Title

A new nanoindentation creep technique using constant contact pressure

Conference Dates

September 29-October 4, 2019

Abstract

A new indentation creep testing method is proposed where the mean contact pressure is kept constant. An approach of the proposed method is quite different from conventional indentation creep experiments, where the load on the sample is kept constant and the hardness is constantly decreasing due to the increasing contact depth / area. In this newly developed constant contact pressure method (CCP), the mean contact pressure as defined through Sneddon’s hardness is kept constant, until a steady state strain rate is achieved. Besides controlling the mean contact pressure, the dynamic stiffness is furthermore used to assess the indentation depth, minimizing thereby thermal drift influence and pile-up or sink-in effects during long-term experiments. The CCP method has been tested on strain rate sensitive ultrafine grained (UFG) CuZn30, UFG CuZn5 as well as on fused silica, comparing the results to strain rate jump (SRJ) tests as well as to the CLH nanoindentation creep tests.
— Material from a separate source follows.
Computed values

Task: estimate the rigid-ion Morse (force field) result for ordered Sr0.5Ca0.5O in R-3m (-2% biaxial strain in the (0001) plane).
Answer: volume 14.9 Å³/atom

With the CCP method strain rates from 5x10-4 s-1 down to 5x10-6 s-1 can be achieved, keeping the mean contact pressure constant over a long period of time, in contrast to the CLH method. Moreover at low contact pressures, the strain rate sensitivity exponent of the tested materials is strongly increasing. There the plastic zone is only slightly increasing an internal relaxation processes within the plastic zone dominate the deformation behaviour. The CCP technique thus offers new possibility of performing long-term creep experiments while retaining the contact stress underneath the tip constant.